The Anti-Distracted Driving Law will be implemented nationwide Thursday, and it has already drawn mixed reviews from motorists.
Gadgets such as mobile phones mounted on a vehicle's windshield will be banned under the Anti-Distracted Driving Law as these obstruct the driver's line of sight.
Alvin Vera Cruz, a partner driver for on-demand transport service Uber, disagrees with its implementation, saying drivers rely on applications on mobile phone to navigate traffic with only seconds of glimpses.
Vera Cruz said some drivers may find a way to get around the new law.
"Paano namin mananavigate yung ano, hindi lahat ng Uber driver o Grab (transport service) driver alam yung pasikot-sikot ng Metro Manila so mangyayari po niyan iti-tinted lahat ng sasakyan," he said.
He is also thinking of seeking help from his passengers.
"Suggest namin sila na maghawak cellphone namin, sila mag-navigate. Kung 'di sila pumayag hawakan celfone namin, celfone nila gagamitin namin." he said.
But another Uber driver have found ways to follow the law and at the same time navigate Metro Manila's congested roads.
Michael Felix has been with Uber for almost five years, and since then he has been using earphones to answer text and calls. He places his cellphone not on his windshield but on a car mount attached to one of the air ducts of his car's air conditioner.
"Nakaka-distract ho talaga dahil unang una concentration mo sa kalsada mawawala ka dahil nakahawak yung kamay mo sa cellphone sa tenga. Eto mas safe ang ganito dahil habang nagmamaneho ka sa dalawang kamay, nakakausap mo pa customer," he said.
Meanwhile, Gus Lagman, president of the Automobile Association of the Philippines, welcomed the new law saying “it’s about time" that the country implemented such measure. He said other countries have also started enforcing rules against using cellphones while driving.”
"Mas masama pa kaysa drunk driving kasi hindi ka nakatingin sa kalye eh, so talagang mas marami aksidente dahil sa texting kaysa under the influence of liquor or nakainom," Lagman said.
"Kasi kung nakainom ka nakatingin ka pa rin sa kalye, yung magtetext ka hindi nakatingin sa kalye tapos mabubulagta ka na lang, andyan na nabangga kana o malapit kana tumama sa harapan mo," he added.
Lagman said there were other ways for Uber and Grab drivers, and even private motorists to navigate while following the law. One example is the use of the traffic application Waze, he said.

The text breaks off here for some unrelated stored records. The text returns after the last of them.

Crystal record: BeHg2ZnTe4 (R3m)

BeHg2ZnTe4 was derived from MgHg2ZnS4 (R3m; itself made from ZnS by substitution) by replacing S by Te, then replacing Mg by Be.

How was it computed?
The geometry is from HSE06 (VASP, 450 eV cutoff) under symmetry constraints. Values from r2SCAN (VASP) and the machine-learned potential MACE-MPA-0 follow a separate relaxation.

Computing times, on virtual CPUs of a shared Intel Xeon server
Method | k-points | One run
HSE06 (VASP) | 3×3×3 | 5.3 min on 6 CPUs
r2SCAN (VASP) | 6×6×6 | 3.7 min on 4 CPUs
TM (VASP) | 6×6×6 | 7 min on 2 CPUs
G0W0@r2SCAN (VASP) | 3×3×3 | 31 min on 16 CPUs
evGW0@r2SCAN (VASP) | 3×3×3 | 38 min on 16 CPUs
MACE-MPA-0 | n/a | under 1 s on 1 CPU
One run is the wall time to compute the 8-atom cell from scratch, at fixed geometry with those k-points, plus any analysis of its bands, orbitals and charges, which differs between methods. Semilocal runs correct the energies, forces and stresses of HSE06 (VASP) for a coarse k-mesh, and a single run's time leaves them out.

Spin-orbit coupling is left out of the properties listed below, though the crystal holds Hg and Te. The HSE06 k-mesh is coarse, which can put its gap about 0.1 eV off.

What does the calculation predict?
Band gap (eV): HSE06 gives 1.04, r2SCAN gives 0.56
Formation energy (eV/atom): HSE06 gives −0.348, r2SCAN gives −0.289, MACE-MPA-0 gives −0.238
Volume per atom (Å³): HSE06 gives 30.37, r2SCAN gives 30.42, MACE-MPA-0 gives 31.37
Bulk modulus (GPa): MACE-MPA-0 gives 42
Harmonic-mean electron mass (m_e): r2SCAN gives 0.060
Harmonic-mean hole mass (m_e): r2SCAN gives 0.14

In HSE06 the gap is direct; the valence edge is mainly Te p; the conduction edge is mainly Te s and Hg s. The self-consistent evGW0@r2SCAN in the program VASP gives a band gap of 1.15 eV. PBEsol in the program VASP disagrees on the band gap, giving 0.19 eV.

What is known of its stability?
At 0 K, MACE-MPA-0 finds no imaginary vibration in a supercell of 32 atoms.

Where are the atoms?
The crystal is trigonal (R3m). Its primitive cell in extended XYZ format, in Å:
8
Lattice="2.2 3.8105 0 2.2 -3.8105 0 0 2.5403 -14.4905" pbc="T T T"
Be 2.2 3.811 -0.012
Te 2.2 3.811 -2.428
Te 2.2 -1.27 -6.369
Te 2.2 1.27 -9.87
Te 2.2 3.811 -13.829
Zn 2.2 1.27 -7.227
Hg 2.2 -1.27 -3.576
Hg 2.2 3.811 -11.029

"Yung batas nag-aallow naman ng hands-free, hindi mo lang hawak pero meron namang voice, pakinggan mo na lang, 'wag na tingnan ang mapa. Pwede naman tumingin pero huminto ka sa tabi, punta ka sa isang side street,dun ka magbasa ng mapa," he said.
Brian Cu, country head of Grab Philippines, said they have reminded their partners regarding the new law.
He added that Grab’s partners mostly used hands-free devices to contact their passengers.
“Even when the anti-texting while driving law came out, we’ve been reminding our drivers to use phones only when they’re stopped or parked on the side of the road. And also, most of our drivers use hands-free devices when they’re contacting their passengers,” Cu said during an interview with ABS-CBN News Channel’s Top Story.
“We also have a feature on our app called Grab Chat, which has three defined messages that drivers can use and it’s a simple two-clicks on the app to tell passengers where they are.”
Uber has not responded for a comment as of writing.